**DESCRIPTION OF THE TASK**
In this exercise, restate the listing word for word.

**TASK INPUTS**
{"compound": "Ta2NbSi6", "space_group": "C222", "method": "GGA-PBE", "DOS within ~0.4 eV of E_F [states/eV per atom]": 0.314}
{"compound": "Mg6Zn5In", "space_group": "Imm2", "method": "GGA-PBEsol", "remark": "doubtful: it includes the strain energy of another functional's geometry", "enthalpy of formation [eV per atom]": -0.01}
{"compound": "K3P", "space_group": "P63/mmc", "system": "(0001) surface plane, 5.1 Å film", "method": "PBE+D3", "IP [eV]": 2.08}
{"compound": "Ga6Al12P3Si2As13", "space_group": "P3", "system": "far pair", "method": "PET-OMat-S (machine-learned potential)", "pair interaction energy E_int (negative values indicate attraction) [eV]": 0.075}
{"compound": "MnCuCdAl", "space_group": "P4mm", "method": "MACE-MPA-0 (machine-learned potential)", "V/N [Å3/atom]": 15.0}
{"compound": "Sn3GeS4Se4", "space_group": "P-3m1", "system": "neutral Ge interstitial, 36-atom cell", "method": "HSE06 hybrid DFT", "calculated occupied-unoccupied gap [eV]": 0.000}
{"compound": "w-BN", "space_group": "P63mc", "system": "point defect S_N, 1 in 18", "method": "GGA-PBEsol", "remark": "doubtful", "total magnetization of the cell [Bohr magnetons]": 0.000, "max. atomic spin moment m_s [Bohr magnetons]": 0.000}
{"compound": "Ir2ZnB2", "space_group": "I4/mmm", "system": "(101) surface, 5.8 Å film", "method": "GGA-PBE", "work function φ [eV]": 4.58}
{"compound": "ordered Hf0.5Zr0.5", "space_group": "R-3m", "system": "(10-10) surface plane, 6.4 Å film", "method": "GGA-PBE", "mean NN distance [angstrom]": 3.005, "film thickness (nucleus to nucleus) [angstrom]": 5.172, "shortest interatomic contact [angstrom]": 2.961}
{"compound": "GeSb2Te4", "system": "point defect v_Te^× (next to 3 Ge and 3 Sb) in a sheet, 28-atom cell", "method": "WC", "remark": "doubtful", "IP [eV]": 4.31}
{"compound": "HfPtSi2", "space_group": "Pmc21", "system": "(010) surface plane, 13.6 Å film", "method": "optB88-vdW", "work function φ [eV]": 3.68}
{"compound": "HfTiO4", "space_group": "I-4m2", "method": "PBEsol+U", "V/N [Å3/atom]": 12.8}
{"compound": "anhydrite-type NaO4Cl", "method": "MACE-MPA-0 (machine-learned potential)", "V/N [Å3/atom]": 14.6, "expt.": "volume 13.58 Å³/atom (diffraction)"}
{"compound": "In2GaSb3", "space_group": "Cm", "system": "Te substituting for Sb (next to 2 Ga and 2 In), 1 in 15", "method": "rev-vdW-DF2", "calculated occupied-unoccupied gap [eV]": 0.000}
{"compound": "FePtNi6", "space_group": "P4/mmm", "system": "neutral Ni vacancy (next to 4 Fe and 8 Ni), 32-atom cell", "method": "GGA-PBE", "mean outward relaxation of the nearest neighbours around the defect [angstrom]": -0.028, "maximum change in position of a host atom [angstrom]": 0.039}
{"compound": "Fe2Ni3", "system": "(100)-oriented slab, about 7 Å thick ({211} on the underlying cubic axes), with Co for the outermost Ni", "method": "r2SCAN meta-GGA", "net magnetic moment μ [μ_B/atom]": 1.85}
{"compound": "gamma-GaSe", "system": "isolated sheet, 3 layers", "method": "PBE+D3(BJ)", "mean NN distance [angstrom]": 2.461, "thickness excluding van der Waals radii [angstrom]": 20.67, "average interlayer spacing [angstrom]": 7.932}
{"compound": "ordered Hf0.4Zr0.6S2", "system": "isolated sheet", "method": "GGA-PBE", "CBM depth below vacuum [eV]": 5.24}
{"compound": "InGaAl2P4", "space_group": "R3m", "system": "point defect Ga_P^× (next to 3 Al and 1 Ga), 32-atom cell, from the pure elements", "method": "revPBE", "remark": "doubtful: it includes the strain energy of another functional's geometry", "formation energy E_f [eV]": 3.21}
{"compound": "marcasite-type RuSb2", "system": "point defect Ag_Ru, 1 in 8", "method": "GGA-PBE", "remark": "doubtful: the moment doesn't fit the electron count, so bands are partly filled on this k-mesh", "total magnetization of the cell [Bohr magnetons]": 0.516, "max. atomic spin moment m_s [Bohr magnetons]": 0.150}
{"compound": "Hf2CN", "space_group": "R-3m", "system": "point defect v_C^×, 28-atom cell, from the pure elements", "method": "GGA-PBE", "formation energy E_f [eV]": 2.06}
{"compound": "HfTaSi", "space_group": "Pnma", "method": "GGA-PBEsol", "V/N [Å3/atom]": 17.2}
{"compound": "PbAl2SnO6", "space_group": "R3", "method": "r2SCAN meta-GGA", "enthalpy of formation [eV per atom]": -2.33}
{"compound": "AuCu3Sn4", "space_group": "P-3m1", "system": "(10-10) surface plane, 3.7 Å film", "method": "MACE-MPA-0 (machine-learned potential)", "surface energy [J m-2]": 0.50}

**SOLVED PROBLEM**
{"compound": "Ta2NbSi6", "space_group": "C222", "method": "GGA-PBE", "DOS within ~0.4 eV of E_F [states/eV per atom]": 0.314}
{"compound": "Mg6Zn5In", "space_group": "Imm2", "method": "GGA-PBEsol", "remark": "doubtful: it includes the strain energy of another functional's geometry", "enthalpy of formation [eV per atom]": -0.01}
{"compound": "K3P", "space_group": "P63/mmc", "system": "(0001) surface plane, 5.1 Å film", "method": "PBE+D3", "IP [eV]": 2.08}
{"compound": "Ga6Al12P3Si2As13", "space_group": "P3", "system": "far pair", "method": "PET-OMat-S (machine-learned potential)", "pair interaction energy E_int (negative values indicate attraction) [eV]": 0.075}
{"compound": "MnCuCdAl", "space_group": "P4mm", "method": "MACE-MPA-0 (machine-learned potential)", "V/N [Å3/atom]": 15.0}
{"compound": "Sn3GeS4Se4", "space_group": "P-3m1", "system": "neutral Ge interstitial, 36-atom cell", "method": "HSE06 hybrid DFT", "calculated occupied-unoccupied gap [eV]": 0.000}
{"compound": "w-BN", "space_group": "P63mc", "system": "point defect S_N, 1 in 18", "method": "GGA-PBEsol", "remark": "doubtful", "total magnetization of the cell [Bohr magnetons]": 0.000, "max. atomic spin moment m_s [Bohr magnetons]": 0.000}
{"compound": "Ir2ZnB2", "space_group": "I4/mmm", "system": "(101) surface, 5.8 Å film", "method": "GGA-PBE", "work function φ [eV]": 4.58}
{"compound": "ordered Hf0.5Zr0.5", "space_group": "R-3m", "system": "(10-10) surface plane, 6.4 Å film", "method": "GGA-PBE", "mean NN distance [angstrom]": 3.005, "film thickness (nucleus to nucleus) [angstrom]": 5.172, "shortest interatomic contact [angstrom]": 2.961}
{"compound": "GeSb2Te4", "system": "point defect v_Te^× (next to 3 Ge and 3 Sb) in a sheet, 28-atom cell", "method": "WC", "remark": "doubtful", "IP [eV]": 4.31}
{"compound": "HfPtSi2", "space_group": "Pmc21", "system": "(010) surface plane, 13.6 Å film", "method": "optB88-vdW", "work function φ [eV]": 3.68}
{"compound": "HfTiO4", "space_group": "I-4m2", "method": "PBEsol+U", "V/N [Å3/atom]": 12.8}
{"compound": "anhydrite-type NaO4Cl", "method": "MACE-MPA-0 (machine-learned potential)", "V/N [Å3/atom]": 14.6, "expt.": "volume 13.58 Å³/atom (diffraction)"}
{"compound": "In2GaSb3", "space_group": "Cm", "system": "Te substituting for Sb (next to 2 Ga and 2 In), 1 in 15", "method": "rev-vdW-DF2", "calculated occupied-unoccupied gap [eV]": 0.000}
{"compound": "FePtNi6", "space_group": "P4/mmm", "system": "neutral Ni vacancy (next to 4 Fe and 8 Ni), 32-atom cell", "method": "GGA-PBE", "mean outward relaxation of the nearest neighbours around the defect [angstrom]": -0.028, "maximum change in position of a host atom [angstrom]": 0.039}
{"compound": "Fe2Ni3", "system": "(100)-oriented slab, about 7 Å thick ({211} on the underlying cubic axes), with Co for the outermost Ni", "method": "r2SCAN meta-GGA", "net magnetic moment μ [μ_B/atom]": 1.85}
{"compound": "gamma-GaSe", "system": "isolated sheet, 3 layers", "method": "PBE+D3(BJ)", "mean NN distance [angstrom]": 2.461, "thickness excluding van der Waals radii [angstrom]": 20.67, "average interlayer spacing [angstrom]": 7.932}
{"compound": "ordered Hf0.4Zr0.6S2", "system": "isolated sheet", "method": "GGA-PBE", "CBM depth below vacuum [eV]": 5.24}
{"compound": "InGaAl2P4", "space_group": "R3m", "system": "point defect Ga_P^× (next to 3 Al and 1 Ga), 32-atom cell, from the pure elements", "method": "revPBE", "remark": "doubtful: it includes the strain energy of another functional's geometry", "formation energy E_f [eV]": 3.21}
{"compound": "marcasite-type RuSb2", "system": "point defect Ag_Ru, 1 in 8", "method": "GGA-PBE", "remark": "doubtful: the moment doesn't fit the electron count, so bands are partly filled on this k-mesh", "total magnetization of the cell [Bohr magnetons]": 0.516, "max. atomic spin moment m_s [Bohr magnetons]": 0.150}
{"compound": "Hf2CN", "space_group": "R-3m", "system": "point defect v_C^×, 28-atom cell, from the pure elements", "method": "GGA-PBE", "formation energy E_f [eV]": 2.06}
{"compound": "HfTaSi", "space_group": "Pnma", "method": "GGA-PBEsol", "V/N [Å3/atom]": 17.2}
{"compound": "PbAl2SnO6", "space_group": "R3", "method": "r2SCAN meta-GGA", "enthalpy of formation [eV per atom]": -2.33}
{"compound": "AuCu3Sn4", "space_group": "P-3m1", "system": "(10-10) surface plane, 3.7 Å film", "method": "MACE-MPA-0 (machine-learned potential)", "surface energy [J m-2]": 0.50}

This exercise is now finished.